The actions we are taking at present, are often ineffective as they rarely create any lasting business impact. Right now, we are failing to show the value we possess to business leaders and lacking credibility with learners. So our approach to learning needs to adapt along with the times!

In order to successfully move forwards with our L&D strategies, we need to leave things behind. After all, we cannot be holding on to old, ineffective behaviours and expecting new, more impactful results.
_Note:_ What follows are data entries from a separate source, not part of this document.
First-principles data

| compound | space group | system | method | result |
|---|---|---|---|---|
| Nb-V-Cr compound Nb3V2Cr | Cmmm | +3.6% biaxial strain in the (001) plane | DFT (r2SCAN) | longest distance from Nb to its first shell of neighbours 3.350 Å; strain normal to the (001) plane -3.650 % |
| Nb-W-Mo compound NbW4Mo | C2/m | at 2 GPa | DFT (r2SCAN) | longest distance from Nb to its first shell of neighbours 2.766 Å; change in volume -0.685 % |
| ordered Ta0.5Nb0.5Mo4 | Cmmm | +2% biaxial strain in the (001) plane | DFT (r2SCAN) | longest distance from Nb to its first shell of neighbours 2.846 Å; strain normal to the (001) plane -1.915 % |
| Ta4ZrNbW2Co4 | Amm2 | -0.75% biaxial strain in the (001) plane | DFT (r2SCAN) | longest distance from Nb to its first shell of neighbours 3.252 Å; strain normal to the (001) plane 0.832 % |
| NbMo2Si6 (niobium molybdenum silicide) | C222 | +1% biaxial strain in the (001) plane | DFT (r2SCAN) | longest distance from Nb to its first shell of neighbours 2.748 Å; strain normal to the (001) plane -0.442 % |
| CrNb2CN2 | Immm | +1.5% biaxial strain in the (010) plane | DFT (r2SCAN) | longest distance from Nb to its first shell of neighbours 2.353 Å; strain normal to the (010) plane -0.711 % |
| Nb-Cu-Ni compound NbCuNi6 | Cmmm | -3% biaxial strain in the (001) plane | DFT (r2SCAN) | longest distance from Nb to its first shell of neighbours 2.634 Å; strain normal to the (001) plane 3.230 % |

Computed values

Q: What does r2SCAN give for hexagonal Mo₄GaSnC₂ in P-6m2, hexagonal?
A: The mean Bader basin volume (Mo) is 13.9 Å³, the mean Bader basin volume (Ga) is 16.6 Å³, the mean Bader basin volume (Sn) is 20.8 Å³ and the mean Bader basin volume (C) is 9.4 Å³.

Task: estimate the r2SCAN result for tetragonal MgFeGa in P4/nmm, tetragonal.
Answer: mean Bader basin volume (Mg) 6.5 Å³, mean Bader basin volume (Fe) 15.2 Å³ and mean Bader basin volume (Ga) 26.4 Å³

According to DFT (PBEsol), Al3 La1 Sc2 (space group P4/mmm) (remark: without LO-TO splitting) has a highest optical phonon frequency at Γ of 276 cm-1.
At the PET-MAD-S 1.6 (machine-learned potential) level, As1 Cu1 Zn1 (space group P-3m1) (remark: without LO-TO splitting) shows a highest optical phonon frequency at Γ of 227 cm-1.
According to PET-OMAD-S (machine-learned potential), Nb4 Se8 Sn1 (space group F-43m) (remark: without LO-TO splitting) has a highest optical phonon frequency at Γ of 286 cm-1.
At the DFT (PBEsol) level, Co6 Sn6 Ti1 (space group P6/mmm) (remark: without LO-TO splitting) shows a highest optical phonon frequency at Γ of 289 cm-1.
At the DFT (PBEsol) level, Ge2 Mg1 Pd1 Sr1 (space group I-4m2) (remark: without LO-TO splitting) shows a highest optical phonon frequency at Γ of 281 cm-1.
According to DFT (PBEsol), Hf2AlC MAX phase (remark: without LO-TO splitting) has a highest optical phonon frequency at Γ of 612 cm-1.
At the MACE-MPA-0 (machine-learned potential) level, Cs2LaAgI6 (space group P-3m1) (remark: without LO-TO splitting) shows a highest optical phonon frequency at Γ of 138 cm-1.
According to DFT (PBEsol), Cu1 Ir8 (space group I4/mmm) (remark: without LO-TO splitting) has a highest optical phonon frequency at Γ of 201 cm-1.
At the DFT (PBEsol) level, In1 Mg1 Sr3 (space group Cmcm) (remark: without LO-TO splitting) shows a highest optical phonon frequency at Γ of 165 cm-1.
At the PET-MAD-S 1.6 (machine-learned potential) level, Cl6 Li1 Pb1 Rb1 (space group P312) (remark: without LO-TO splitting) shows a highest optical phonon frequency at Γ of 287 cm-1.
At the DFT (PBEsol) level, CaScAuTe3 (space group P21/m) (remark: without LO-TO splitting) shows a highest optical phonon frequency at Γ of 238 cm-1.
According to PET-OMat-S+D3(BJ) (machine-learned potential), Na2 Pt1 S2 (space group Immm) (remark: without LO-TO splitting) has a highest optical phonon frequency at Γ of 354 cm-1.
At the SevenNet-0 (machine-learned potential) level, AgCu9 (space group Cmmm) (remark: without LO-TO splitting) shows a highest optical phonon frequency at Γ of 228 cm-1.
At the PET-OMat-S (machine-learned potential) level, CaAu2Al (space group Pnma) (remark: without LO-TO splitting) shows a highest optical phonon frequency at Γ of 286 cm-1.
According to DFT (PBEsol), Pt2 Si3 Ta1 (space group Pmc2_1) (remark: without LO-TO splitting) has a highest optical phonon frequency at Γ of 428 cm-1.
According to DFT (PBEsol), Al1 Ga4 La5 (space group P4/mmm) (remark: without LO-TO splitting) has a highest optical phonon frequency at Γ of 206 cm-1.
When Zn2LuKGe2 (P-3m1) is calculated with r2SCAN, from the Fermi surface, the mean plasma frequency is 2.19 eV.
We ran r2SCAN, from the Fermi surface on Heusler Ni2MgSb and found that its mean plasma frequency is 5.80 eV.
We ran PBEsol, from the Fermi surface on La2CI (P6_3/mmc) and found that its mean plasma frequency is 2.90 eV.
We ran r2SCAN+rVV10, from the Fermi surface on BiPd5CsS2 (P4/mmm) and found that its mean plasma frequency is 3.62 eV.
triclinic ordered Mg₀.₅Zn₀.₅O (P1̄) by rigid-ion Morse (force field) => total-energy difference E − E(ordered C2/m) 0.273 meV per atom
YScN2 (Cm) by DFT (PBEsol) (remark: doubtful: it includes the strain energy of another functional's geometry) => total-energy difference E − E(ordered C2/m) -4.821 meV per atom
triclinic ordered Cd₀.₇₅Zn₀.₂₅O (P1̄), Cm order by MACE-MPA-0 (machine-learned potential) => total-energy difference E − E(ordered C2/m) -0.001 meV per atom
NaLiY2S4 (P-1), P-1 order by WC (remark: doubtful: it includes the strain energy of another functional's geometry) => total-energy difference E − E(ordered C2/m) 21.99 meV per atom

First-principles data

crystal	space group	system	method	remark	result
Cu₂GaAlSe₃S	P1	-	DFT-HSE06	-	heat of formation -0.8 eV/atom
CaMnS2O8	C2/m	-	r2SCAN+rVV10	-	heat of formation -2.1 eV/atom
Zn5Pb	R32	-	DFT-PBEsol	-	cell volume per atom 18 Å3/atom
In4GaP3Sb2	R3m	at 8 GPa	DFT-r2SCAN	-	unit-cell parameter a 4.126 Å; c lattice constant 51.45 Å; density ρ 5.684 g/cm³; average nearest-neighbor distance 2.498 Å; distance from antimony to the closest atom in its first coordination shell 2.556 Å; longest Sb–X distance (X = first-shell neighbor) 2.711 Å
Y-Ag-Zn compound YAg₂Zn₂	I4/mmm	+2.4% biaxial strain in (110), no Poisson relaxation	DFT-r2SCAN	without LO-TO splitting	highest optical phonon frequency at Γ 205 cm^-1
In2GaAlN4	P3m1	-	DFT-PBEsol	-	cell volume per atom 13 Å3/atom
InGa₅Sb₆ (indium gallium antimonide)	P3m1	-	DFT-r2SCAN	doubtful: the gap is so narrow that the bands may be crossed or inverted	calculated electronic band gap 0.1 eV
Hg₂GeTe₄	I4̄	-	vdW-DF3-opt1	-	cell volume per atom 32 Å3/atom
Zn-Li compound ZnLi₃	Pm3̄m	-	DFT-HSE06	-	lowest optical-branch frequency at the BZ center (negative for an imaginary mode) 177.9 cm^-1
InSbS	P2₁/m	cell parameters taken from InAsS	DFT-PBEsol	-	N(E) within ~0.2 eV of EF 0.270 states/eV per atom
Sr₄SbPBr₂	I4̄m2	-	PET-OMAD-S (machine-learned potential)	-	transverse wave speed cT in a polycrystalline solid 2.029 km/s; Debye characteristic temperature from elastic data 209.3 K
Ni₆GaAs (nickel gallium arsenide)	P4/mmm	-	DFT-PBEsol	doubtful	ab-plane electron-phonon resistivity at 300 K 41.75 μΩ cm; phonon contribution to the c-axis resistivity at 300 K 42.97 μΩ cm; EPC constant λ 0.127; electron mean free path (EMFP) at 300 K 7.137 nm
TaPt2	Immm	+2.4% shear strain between [100] and [010]	DFT-HSE06	without LO-TO splitting	highest optical phonon frequency at Γ 175 cm^-1
Ni3N	P6322	-1.2% biaxial strain in the (10-10) plane	WC	-	N(E) within ~0.2 eV of EF 0.595 states/eV per atom
MnPtCl₆ (manganese platinum chloride)	R3̄	-	LDA+U	-	net magnetic moment μ 0.0 μB per atom
CaNiSiGe₂	I4mm	cell parameters taken from CaPtSiGe₂	DFT-PBEsol	-	ρ(300 K) 22 μΩ cm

But what exactly is it that we need to leave behind?  

By evaluating the deeply ingrained habits of the learning and development industry, a group of over 50 people professionals from London and Munich established what behaviours are hindering L&D’s ability to thrive and according to our data, they are not wrong!  

Here are the 3 old habits we need to let go of in order to build credibility with learners and establish a more impactful learning strategy:

1. Independence

Independence is always traditionally seen as a great characteristic to hold, one of individuality, strength and durability. But within the internal dynamics of a business, that thrives as a result of teamwork and interconnectivity, independence is not the desired attribute for a department to hold. L&D needs to stop fighting against the waves, but rather go with them and work with the organisation and its goals. 

According to our research, those that are improving the effectiveness of formal learning are more likely to hold online evaluations of business impact to ensure learning is aligned with business targets. As such, it is evident that the most impactful learning happens within organisations that are working towards a common goal.

2. Design

According to the people professionals within our study, L&D need to take a step back and recognise that we do not always know what is best for the learner, and that’s okay. They argue, learning content should be shaped around what the learners need, as opposed to what people professionals think they need. This supports our data, since organisations that are improving the effectiveness of their formal learning are 21% more likely to involve users in the design of the most appropriate learning approach.

By adopting this new mentality and involving learners in the design of their own learning solutions, organisations are 4x more likely to be able to personalise learning to individual needs which helps to build a solid learning culture and improve the effectiveness of formal learning.

3. Control

The third and final old habit that needs to be kicked is the control we feel we need to have, as learning professionals, over the learning journey of our people. Now, don’t get me wrong, it is always good to have control of the reigns to some extent, but according to our people professionals on the ground, we need to give our learners freedom to breath.

They need to be given responsibility for their own learning journey in order to ensure learning is not something that happens to them, but rather involves them. It is clear from our data, that those increasing the effectiveness of formal learning build credibility with learners by giving learners access to learning provisions at any time.  

Heading to the future  

We need to build the credibility of L&D with learners if we want to successfully improve the effectiveness of formal learning. But how do we do it? Clearly we have reached a point where old habits are now hindering our own ability to move forwards.